Your goal:
From the entries below, return only the lines starting at the one that contains "N 7.767 5.535 28.699" and ending at the one that contains "N 0 0.416 36.689", exactly as they stand.

Supplied entries:
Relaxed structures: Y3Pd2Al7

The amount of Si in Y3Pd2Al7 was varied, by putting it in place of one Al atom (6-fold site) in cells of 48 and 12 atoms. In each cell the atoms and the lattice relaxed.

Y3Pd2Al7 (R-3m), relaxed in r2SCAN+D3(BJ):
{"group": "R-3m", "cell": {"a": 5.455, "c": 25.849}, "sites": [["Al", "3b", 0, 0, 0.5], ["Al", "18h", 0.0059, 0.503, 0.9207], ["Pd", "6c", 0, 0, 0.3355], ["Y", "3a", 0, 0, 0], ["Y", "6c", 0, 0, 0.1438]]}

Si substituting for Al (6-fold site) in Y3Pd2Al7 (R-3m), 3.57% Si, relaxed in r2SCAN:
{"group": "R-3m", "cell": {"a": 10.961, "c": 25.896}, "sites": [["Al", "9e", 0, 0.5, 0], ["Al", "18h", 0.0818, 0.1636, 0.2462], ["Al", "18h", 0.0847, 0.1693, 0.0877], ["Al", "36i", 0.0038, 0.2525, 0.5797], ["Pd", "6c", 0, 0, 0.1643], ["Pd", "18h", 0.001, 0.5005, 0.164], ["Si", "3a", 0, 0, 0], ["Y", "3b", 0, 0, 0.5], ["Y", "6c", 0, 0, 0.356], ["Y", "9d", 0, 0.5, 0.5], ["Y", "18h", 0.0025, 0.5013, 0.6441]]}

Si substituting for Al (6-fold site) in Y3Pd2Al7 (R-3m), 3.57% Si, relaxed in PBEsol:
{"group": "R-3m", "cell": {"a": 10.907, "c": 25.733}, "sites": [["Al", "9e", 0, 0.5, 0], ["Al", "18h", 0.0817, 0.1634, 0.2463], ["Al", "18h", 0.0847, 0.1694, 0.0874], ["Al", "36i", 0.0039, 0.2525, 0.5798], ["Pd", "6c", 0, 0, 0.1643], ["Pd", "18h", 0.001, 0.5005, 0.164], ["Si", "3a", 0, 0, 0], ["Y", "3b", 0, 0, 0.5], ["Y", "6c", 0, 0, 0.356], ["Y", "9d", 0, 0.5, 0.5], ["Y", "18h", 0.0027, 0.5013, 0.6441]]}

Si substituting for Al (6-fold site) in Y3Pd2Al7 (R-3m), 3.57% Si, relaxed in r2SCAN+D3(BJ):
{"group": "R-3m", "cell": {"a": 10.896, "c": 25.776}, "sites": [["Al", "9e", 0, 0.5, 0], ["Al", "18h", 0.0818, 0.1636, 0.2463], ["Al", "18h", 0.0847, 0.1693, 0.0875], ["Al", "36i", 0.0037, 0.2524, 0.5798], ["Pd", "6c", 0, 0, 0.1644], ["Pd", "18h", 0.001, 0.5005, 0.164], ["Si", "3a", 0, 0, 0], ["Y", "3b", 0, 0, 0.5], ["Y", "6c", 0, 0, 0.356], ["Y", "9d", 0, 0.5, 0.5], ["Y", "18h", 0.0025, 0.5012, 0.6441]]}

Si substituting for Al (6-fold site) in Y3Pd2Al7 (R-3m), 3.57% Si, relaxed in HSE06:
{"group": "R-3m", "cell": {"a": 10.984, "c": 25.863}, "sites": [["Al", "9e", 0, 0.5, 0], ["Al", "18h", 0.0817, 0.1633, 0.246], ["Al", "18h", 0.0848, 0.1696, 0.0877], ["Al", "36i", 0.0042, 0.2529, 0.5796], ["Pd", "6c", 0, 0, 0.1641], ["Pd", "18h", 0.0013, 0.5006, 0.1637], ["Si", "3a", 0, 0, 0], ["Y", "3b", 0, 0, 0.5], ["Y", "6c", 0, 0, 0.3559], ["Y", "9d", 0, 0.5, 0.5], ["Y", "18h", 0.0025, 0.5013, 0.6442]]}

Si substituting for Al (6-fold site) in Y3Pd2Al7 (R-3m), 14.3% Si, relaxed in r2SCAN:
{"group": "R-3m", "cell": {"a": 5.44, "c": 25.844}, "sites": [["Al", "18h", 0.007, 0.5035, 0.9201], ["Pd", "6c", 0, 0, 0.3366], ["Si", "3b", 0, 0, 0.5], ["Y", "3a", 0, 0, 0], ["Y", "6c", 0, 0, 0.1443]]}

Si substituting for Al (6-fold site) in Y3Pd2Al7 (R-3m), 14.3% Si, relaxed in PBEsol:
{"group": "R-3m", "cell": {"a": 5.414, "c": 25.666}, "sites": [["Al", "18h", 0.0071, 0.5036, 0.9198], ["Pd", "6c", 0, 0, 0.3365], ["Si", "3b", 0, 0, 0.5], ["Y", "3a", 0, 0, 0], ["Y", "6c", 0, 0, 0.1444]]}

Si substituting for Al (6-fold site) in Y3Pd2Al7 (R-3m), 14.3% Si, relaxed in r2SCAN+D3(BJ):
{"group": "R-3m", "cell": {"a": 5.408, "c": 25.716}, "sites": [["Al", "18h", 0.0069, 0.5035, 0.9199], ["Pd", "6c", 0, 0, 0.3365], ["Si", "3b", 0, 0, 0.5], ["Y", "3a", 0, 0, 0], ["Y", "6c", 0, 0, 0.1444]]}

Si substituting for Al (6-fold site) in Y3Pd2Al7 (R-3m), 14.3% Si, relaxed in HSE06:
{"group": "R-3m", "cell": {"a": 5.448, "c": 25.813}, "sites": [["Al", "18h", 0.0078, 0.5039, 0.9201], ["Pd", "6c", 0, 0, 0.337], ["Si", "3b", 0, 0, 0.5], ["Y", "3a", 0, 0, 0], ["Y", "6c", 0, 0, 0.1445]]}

---

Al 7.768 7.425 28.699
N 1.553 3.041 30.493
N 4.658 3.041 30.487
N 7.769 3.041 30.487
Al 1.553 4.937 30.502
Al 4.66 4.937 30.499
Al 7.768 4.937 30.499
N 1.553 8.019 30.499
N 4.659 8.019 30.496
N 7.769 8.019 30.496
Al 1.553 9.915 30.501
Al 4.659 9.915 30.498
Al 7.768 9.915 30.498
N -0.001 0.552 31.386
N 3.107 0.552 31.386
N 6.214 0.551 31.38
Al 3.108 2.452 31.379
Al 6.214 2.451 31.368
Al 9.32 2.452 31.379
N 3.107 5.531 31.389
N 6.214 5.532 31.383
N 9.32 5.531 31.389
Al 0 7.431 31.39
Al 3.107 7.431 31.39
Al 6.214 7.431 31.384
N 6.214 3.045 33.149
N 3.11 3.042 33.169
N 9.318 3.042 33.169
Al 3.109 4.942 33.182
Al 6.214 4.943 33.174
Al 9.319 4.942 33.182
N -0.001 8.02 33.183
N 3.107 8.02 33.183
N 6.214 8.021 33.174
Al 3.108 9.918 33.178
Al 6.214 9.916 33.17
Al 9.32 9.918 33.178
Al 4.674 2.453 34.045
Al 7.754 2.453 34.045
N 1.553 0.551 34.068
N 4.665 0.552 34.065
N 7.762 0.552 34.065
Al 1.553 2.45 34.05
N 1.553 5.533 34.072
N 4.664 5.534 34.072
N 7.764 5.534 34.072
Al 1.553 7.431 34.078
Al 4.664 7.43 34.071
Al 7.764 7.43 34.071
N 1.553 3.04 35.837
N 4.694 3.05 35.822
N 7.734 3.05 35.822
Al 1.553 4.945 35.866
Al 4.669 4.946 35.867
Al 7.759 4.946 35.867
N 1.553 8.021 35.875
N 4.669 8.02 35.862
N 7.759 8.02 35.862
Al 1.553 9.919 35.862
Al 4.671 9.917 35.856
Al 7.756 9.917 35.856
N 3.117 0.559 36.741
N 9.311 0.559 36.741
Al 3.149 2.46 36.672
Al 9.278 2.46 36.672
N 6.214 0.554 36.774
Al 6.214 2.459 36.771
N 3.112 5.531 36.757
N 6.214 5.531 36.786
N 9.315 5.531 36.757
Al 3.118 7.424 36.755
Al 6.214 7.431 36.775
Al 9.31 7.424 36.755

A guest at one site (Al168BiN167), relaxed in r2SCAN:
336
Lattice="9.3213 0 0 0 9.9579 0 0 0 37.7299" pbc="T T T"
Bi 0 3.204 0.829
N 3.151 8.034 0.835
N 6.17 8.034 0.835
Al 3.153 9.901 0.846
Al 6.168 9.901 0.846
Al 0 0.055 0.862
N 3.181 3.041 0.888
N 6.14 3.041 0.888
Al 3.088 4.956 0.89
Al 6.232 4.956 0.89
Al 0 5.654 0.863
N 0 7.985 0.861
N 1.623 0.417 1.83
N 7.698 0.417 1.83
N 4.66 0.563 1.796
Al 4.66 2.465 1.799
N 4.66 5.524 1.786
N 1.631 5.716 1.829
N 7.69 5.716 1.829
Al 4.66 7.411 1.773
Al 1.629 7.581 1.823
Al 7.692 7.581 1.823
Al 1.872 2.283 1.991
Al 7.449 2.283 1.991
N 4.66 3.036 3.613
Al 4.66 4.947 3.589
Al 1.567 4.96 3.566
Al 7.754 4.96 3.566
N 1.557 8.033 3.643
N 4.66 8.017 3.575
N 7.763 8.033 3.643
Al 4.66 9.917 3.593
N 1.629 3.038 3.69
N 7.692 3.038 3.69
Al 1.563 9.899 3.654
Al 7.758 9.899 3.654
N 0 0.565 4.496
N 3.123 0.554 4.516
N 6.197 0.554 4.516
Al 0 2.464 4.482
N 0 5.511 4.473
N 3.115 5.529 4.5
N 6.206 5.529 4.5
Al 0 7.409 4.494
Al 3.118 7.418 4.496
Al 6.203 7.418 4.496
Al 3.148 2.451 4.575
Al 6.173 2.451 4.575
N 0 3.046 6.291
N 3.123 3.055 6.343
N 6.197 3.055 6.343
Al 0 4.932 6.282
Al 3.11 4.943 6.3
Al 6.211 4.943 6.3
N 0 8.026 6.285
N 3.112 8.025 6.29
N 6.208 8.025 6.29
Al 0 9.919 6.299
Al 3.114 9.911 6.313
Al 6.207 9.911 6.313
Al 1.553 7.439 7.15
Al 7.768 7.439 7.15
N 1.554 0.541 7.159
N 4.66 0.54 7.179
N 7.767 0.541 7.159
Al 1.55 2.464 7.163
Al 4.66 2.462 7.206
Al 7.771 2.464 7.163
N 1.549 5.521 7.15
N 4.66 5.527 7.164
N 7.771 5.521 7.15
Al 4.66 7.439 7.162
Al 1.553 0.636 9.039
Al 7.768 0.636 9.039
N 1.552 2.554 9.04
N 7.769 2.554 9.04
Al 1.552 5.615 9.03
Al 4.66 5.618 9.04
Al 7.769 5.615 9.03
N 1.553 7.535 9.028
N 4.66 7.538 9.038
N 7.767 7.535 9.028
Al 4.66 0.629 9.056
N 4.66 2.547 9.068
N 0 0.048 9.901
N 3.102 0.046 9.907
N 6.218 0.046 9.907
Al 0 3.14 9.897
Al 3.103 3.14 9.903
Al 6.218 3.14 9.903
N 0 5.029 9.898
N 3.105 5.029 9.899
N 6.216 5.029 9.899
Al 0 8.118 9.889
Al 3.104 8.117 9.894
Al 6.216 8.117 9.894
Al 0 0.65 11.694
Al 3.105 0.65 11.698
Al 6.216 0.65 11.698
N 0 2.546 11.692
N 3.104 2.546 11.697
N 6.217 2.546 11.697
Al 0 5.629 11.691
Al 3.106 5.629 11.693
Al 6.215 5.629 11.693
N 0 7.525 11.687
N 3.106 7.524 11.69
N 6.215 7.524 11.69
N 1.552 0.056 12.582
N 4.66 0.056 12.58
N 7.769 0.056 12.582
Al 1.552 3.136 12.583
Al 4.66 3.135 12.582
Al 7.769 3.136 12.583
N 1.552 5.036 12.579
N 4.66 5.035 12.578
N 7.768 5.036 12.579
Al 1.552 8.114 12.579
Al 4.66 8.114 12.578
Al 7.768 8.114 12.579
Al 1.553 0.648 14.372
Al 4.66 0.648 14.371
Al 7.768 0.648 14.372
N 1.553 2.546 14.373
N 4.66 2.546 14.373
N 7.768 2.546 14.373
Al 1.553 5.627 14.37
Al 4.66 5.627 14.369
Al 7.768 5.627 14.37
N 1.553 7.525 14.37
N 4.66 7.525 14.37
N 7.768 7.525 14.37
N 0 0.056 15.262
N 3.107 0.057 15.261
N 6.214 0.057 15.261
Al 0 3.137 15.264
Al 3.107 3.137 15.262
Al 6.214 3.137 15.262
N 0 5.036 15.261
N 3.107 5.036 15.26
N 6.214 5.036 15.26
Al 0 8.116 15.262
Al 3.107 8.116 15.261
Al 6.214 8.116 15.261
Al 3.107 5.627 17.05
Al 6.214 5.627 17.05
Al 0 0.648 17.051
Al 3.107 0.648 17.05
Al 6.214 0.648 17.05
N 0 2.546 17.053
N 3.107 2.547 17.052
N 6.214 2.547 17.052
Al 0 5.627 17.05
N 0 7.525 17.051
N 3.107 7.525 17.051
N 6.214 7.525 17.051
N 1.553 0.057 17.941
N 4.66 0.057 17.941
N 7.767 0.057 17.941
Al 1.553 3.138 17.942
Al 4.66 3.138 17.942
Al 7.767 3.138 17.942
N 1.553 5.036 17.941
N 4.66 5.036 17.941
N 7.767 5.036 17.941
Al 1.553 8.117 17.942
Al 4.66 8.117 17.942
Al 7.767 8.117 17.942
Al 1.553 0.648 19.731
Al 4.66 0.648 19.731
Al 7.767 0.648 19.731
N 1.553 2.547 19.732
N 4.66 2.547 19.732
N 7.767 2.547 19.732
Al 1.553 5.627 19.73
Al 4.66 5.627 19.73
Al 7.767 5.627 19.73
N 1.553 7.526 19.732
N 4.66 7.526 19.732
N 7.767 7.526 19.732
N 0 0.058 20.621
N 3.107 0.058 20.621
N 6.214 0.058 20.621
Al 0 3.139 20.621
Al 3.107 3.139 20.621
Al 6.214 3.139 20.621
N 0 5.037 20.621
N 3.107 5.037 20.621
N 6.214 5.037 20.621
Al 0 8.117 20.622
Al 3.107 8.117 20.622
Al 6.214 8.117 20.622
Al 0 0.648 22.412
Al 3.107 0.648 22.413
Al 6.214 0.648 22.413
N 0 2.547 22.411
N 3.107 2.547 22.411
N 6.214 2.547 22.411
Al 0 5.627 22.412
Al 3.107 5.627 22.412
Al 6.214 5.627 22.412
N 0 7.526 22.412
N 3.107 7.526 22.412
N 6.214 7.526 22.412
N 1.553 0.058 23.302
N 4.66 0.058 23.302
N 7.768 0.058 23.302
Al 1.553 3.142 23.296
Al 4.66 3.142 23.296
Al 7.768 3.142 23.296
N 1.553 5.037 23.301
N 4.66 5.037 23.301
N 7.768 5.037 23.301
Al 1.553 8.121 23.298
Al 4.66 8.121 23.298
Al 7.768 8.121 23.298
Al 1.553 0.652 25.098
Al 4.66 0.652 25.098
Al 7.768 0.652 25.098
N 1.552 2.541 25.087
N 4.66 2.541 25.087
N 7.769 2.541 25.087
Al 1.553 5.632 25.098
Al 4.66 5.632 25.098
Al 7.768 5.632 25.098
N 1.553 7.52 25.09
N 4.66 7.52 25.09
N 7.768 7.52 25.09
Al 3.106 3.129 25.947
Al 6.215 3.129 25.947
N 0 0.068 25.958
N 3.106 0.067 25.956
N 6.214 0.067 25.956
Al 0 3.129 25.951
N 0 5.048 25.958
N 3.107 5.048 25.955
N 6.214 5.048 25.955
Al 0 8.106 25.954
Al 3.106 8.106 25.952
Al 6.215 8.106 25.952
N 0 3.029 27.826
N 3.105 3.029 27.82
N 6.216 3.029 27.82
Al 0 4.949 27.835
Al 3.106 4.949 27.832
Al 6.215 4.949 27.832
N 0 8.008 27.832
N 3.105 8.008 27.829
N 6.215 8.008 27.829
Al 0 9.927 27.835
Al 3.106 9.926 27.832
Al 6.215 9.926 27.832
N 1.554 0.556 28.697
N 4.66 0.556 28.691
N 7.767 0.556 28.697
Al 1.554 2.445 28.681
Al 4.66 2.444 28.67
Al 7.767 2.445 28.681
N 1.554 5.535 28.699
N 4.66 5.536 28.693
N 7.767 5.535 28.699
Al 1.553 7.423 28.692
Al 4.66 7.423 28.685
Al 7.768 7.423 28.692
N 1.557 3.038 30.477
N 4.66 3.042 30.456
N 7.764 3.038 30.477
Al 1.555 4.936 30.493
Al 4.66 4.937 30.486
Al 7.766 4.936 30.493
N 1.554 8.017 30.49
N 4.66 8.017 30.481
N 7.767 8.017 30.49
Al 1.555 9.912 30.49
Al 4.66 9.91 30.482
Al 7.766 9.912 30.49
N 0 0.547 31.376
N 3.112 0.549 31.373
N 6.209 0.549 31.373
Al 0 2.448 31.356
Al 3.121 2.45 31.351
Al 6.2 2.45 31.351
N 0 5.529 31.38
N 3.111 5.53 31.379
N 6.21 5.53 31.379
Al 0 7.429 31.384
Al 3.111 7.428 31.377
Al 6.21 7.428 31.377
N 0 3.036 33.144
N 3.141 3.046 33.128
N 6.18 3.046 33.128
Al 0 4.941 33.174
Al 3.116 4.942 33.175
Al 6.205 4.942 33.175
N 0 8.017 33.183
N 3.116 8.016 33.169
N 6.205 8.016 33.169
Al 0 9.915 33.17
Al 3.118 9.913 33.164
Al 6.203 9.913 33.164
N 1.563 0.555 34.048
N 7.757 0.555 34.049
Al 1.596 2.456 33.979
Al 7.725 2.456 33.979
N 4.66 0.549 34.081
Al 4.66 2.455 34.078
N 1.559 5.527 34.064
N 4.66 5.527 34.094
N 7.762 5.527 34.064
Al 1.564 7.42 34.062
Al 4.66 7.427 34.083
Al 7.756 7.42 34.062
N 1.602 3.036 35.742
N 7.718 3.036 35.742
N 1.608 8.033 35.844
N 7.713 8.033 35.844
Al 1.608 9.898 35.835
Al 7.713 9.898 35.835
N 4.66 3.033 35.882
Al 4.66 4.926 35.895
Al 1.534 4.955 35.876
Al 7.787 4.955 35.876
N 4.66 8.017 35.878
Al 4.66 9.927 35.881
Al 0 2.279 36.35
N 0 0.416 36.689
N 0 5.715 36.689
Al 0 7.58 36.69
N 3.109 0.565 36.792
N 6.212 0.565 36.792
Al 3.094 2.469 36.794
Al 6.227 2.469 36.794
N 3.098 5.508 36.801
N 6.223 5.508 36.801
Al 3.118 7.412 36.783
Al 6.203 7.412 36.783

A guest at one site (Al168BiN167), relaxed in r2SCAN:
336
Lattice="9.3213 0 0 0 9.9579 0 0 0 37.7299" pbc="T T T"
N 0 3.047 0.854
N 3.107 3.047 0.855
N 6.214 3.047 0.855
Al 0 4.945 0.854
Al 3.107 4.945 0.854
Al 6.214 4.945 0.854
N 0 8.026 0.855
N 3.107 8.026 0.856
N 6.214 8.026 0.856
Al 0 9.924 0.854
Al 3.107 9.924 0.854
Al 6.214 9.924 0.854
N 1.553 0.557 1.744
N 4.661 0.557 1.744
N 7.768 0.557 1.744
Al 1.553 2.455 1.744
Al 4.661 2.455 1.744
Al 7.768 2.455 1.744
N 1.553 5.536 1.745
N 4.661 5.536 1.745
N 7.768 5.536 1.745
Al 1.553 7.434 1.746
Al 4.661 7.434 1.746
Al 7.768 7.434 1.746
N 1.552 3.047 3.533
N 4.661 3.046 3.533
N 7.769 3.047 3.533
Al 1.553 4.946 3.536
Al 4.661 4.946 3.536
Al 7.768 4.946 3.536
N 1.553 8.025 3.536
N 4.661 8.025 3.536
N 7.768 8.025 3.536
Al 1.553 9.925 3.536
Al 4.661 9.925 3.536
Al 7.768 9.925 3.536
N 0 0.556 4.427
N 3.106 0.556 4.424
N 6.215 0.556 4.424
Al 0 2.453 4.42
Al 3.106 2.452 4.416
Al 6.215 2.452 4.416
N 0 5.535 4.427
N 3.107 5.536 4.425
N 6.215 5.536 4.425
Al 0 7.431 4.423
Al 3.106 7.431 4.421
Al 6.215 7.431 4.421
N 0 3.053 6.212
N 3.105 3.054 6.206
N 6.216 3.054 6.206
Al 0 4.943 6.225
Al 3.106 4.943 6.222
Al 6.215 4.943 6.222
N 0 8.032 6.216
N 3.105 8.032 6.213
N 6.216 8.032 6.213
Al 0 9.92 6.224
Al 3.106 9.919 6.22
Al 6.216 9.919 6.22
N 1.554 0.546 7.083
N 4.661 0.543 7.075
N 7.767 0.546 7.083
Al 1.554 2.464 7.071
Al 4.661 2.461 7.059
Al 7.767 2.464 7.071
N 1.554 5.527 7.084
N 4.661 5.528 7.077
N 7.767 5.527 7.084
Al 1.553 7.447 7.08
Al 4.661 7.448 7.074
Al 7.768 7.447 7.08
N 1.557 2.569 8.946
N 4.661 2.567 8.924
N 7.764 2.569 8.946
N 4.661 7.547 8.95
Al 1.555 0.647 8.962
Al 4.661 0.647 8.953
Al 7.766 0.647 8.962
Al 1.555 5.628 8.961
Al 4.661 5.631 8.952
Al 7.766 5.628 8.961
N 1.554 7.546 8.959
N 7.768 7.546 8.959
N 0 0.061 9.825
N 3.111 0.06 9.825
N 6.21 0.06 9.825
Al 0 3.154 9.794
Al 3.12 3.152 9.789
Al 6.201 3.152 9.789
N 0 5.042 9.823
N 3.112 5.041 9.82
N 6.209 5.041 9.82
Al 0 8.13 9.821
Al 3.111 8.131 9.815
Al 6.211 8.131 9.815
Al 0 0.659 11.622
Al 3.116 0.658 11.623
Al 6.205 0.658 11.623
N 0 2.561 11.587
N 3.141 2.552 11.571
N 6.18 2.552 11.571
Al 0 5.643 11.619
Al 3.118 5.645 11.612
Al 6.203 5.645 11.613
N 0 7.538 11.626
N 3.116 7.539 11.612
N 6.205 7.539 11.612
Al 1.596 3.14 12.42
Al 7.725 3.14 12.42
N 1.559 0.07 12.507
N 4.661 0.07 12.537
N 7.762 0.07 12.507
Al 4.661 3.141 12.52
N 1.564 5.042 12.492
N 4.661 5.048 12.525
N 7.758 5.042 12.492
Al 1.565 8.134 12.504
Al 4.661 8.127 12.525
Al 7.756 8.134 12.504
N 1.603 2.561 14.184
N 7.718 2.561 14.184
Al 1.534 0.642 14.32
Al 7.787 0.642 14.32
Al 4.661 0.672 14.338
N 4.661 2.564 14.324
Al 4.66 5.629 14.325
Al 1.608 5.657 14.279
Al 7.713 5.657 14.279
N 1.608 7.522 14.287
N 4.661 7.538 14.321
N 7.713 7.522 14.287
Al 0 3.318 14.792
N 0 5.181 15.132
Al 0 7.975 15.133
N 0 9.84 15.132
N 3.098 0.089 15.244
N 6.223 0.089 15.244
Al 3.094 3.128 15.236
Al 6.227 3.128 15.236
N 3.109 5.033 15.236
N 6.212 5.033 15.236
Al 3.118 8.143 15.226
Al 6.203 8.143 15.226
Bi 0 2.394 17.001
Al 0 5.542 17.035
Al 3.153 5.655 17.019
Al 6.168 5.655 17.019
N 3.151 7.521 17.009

Answer section:
N 7.767 5.535 28.699
Al 1.553 7.423 28.692
Al 4.66 7.423 28.685
Al 7.768 7.423 28.692
N 1.557 3.038 30.477
N 4.66 3.042 30.456
N 7.764 3.038 30.477
Al 1.555 4.936 30.493
Al 4.66 4.937 30.486
Al 7.766 4.936 30.493
N 1.554 8.017 30.49
N 4.66 8.017 30.481
N 7.767 8.017 30.49
Al 1.555 9.912 30.49
Al 4.66 9.91 30.482
Al 7.766 9.912 30.49
N 0 0.547 31.376
N 3.112 0.549 31.373
N 6.209 0.549 31.373
Al 0 2.448 31.356
Al 3.121 2.45 31.351
Al 6.2 2.45 31.351
N 0 5.529 31.38
N 3.111 5.53 31.379
N 6.21 5.53 31.379
Al 0 7.429 31.384
Al 3.111 7.428 31.377
Al 6.21 7.428 31.377
N 0 3.036 33.144
N 3.141 3.046 33.128
N 6.18 3.046 33.128
Al 0 4.941 33.174
Al 3.116 4.942 33.175
Al 6.205 4.942 33.175
N 0 8.017 33.183
N 3.116 8.016 33.169
N 6.205 8.016 33.169
Al 0 9.915 33.17
Al 3.118 9.913 33.164
Al 6.203 9.913 33.164
N 1.563 0.555 34.048
N 7.757 0.555 34.049
Al 1.596 2.456 33.979
Al 7.725 2.456 33.979
N 4.66 0.549 34.081
Al 4.66 2.455 34.078
N 1.559 5.527 34.064
N 4.66 5.527 34.094
N 7.762 5.527 34.064
Al 1.564 7.42 34.062
Al 4.66 7.427 34.083
Al 7.756 7.42 34.062
N 1.602 3.036 35.742
N 7.718 3.036 35.742
N 1.608 8.033 35.844
N 7.713 8.033 35.844
Al 1.608 9.898 35.835
Al 7.713 9.898 35.835
N 4.66 3.033 35.882
Al 4.66 4.926 35.895
Al 1.534 4.955 35.876
Al 7.787 4.955 35.876
N 4.66 8.017 35.878
Al 4.66 9.927 35.881
Al 0 2.279 36.35
N 0 0.416 36.689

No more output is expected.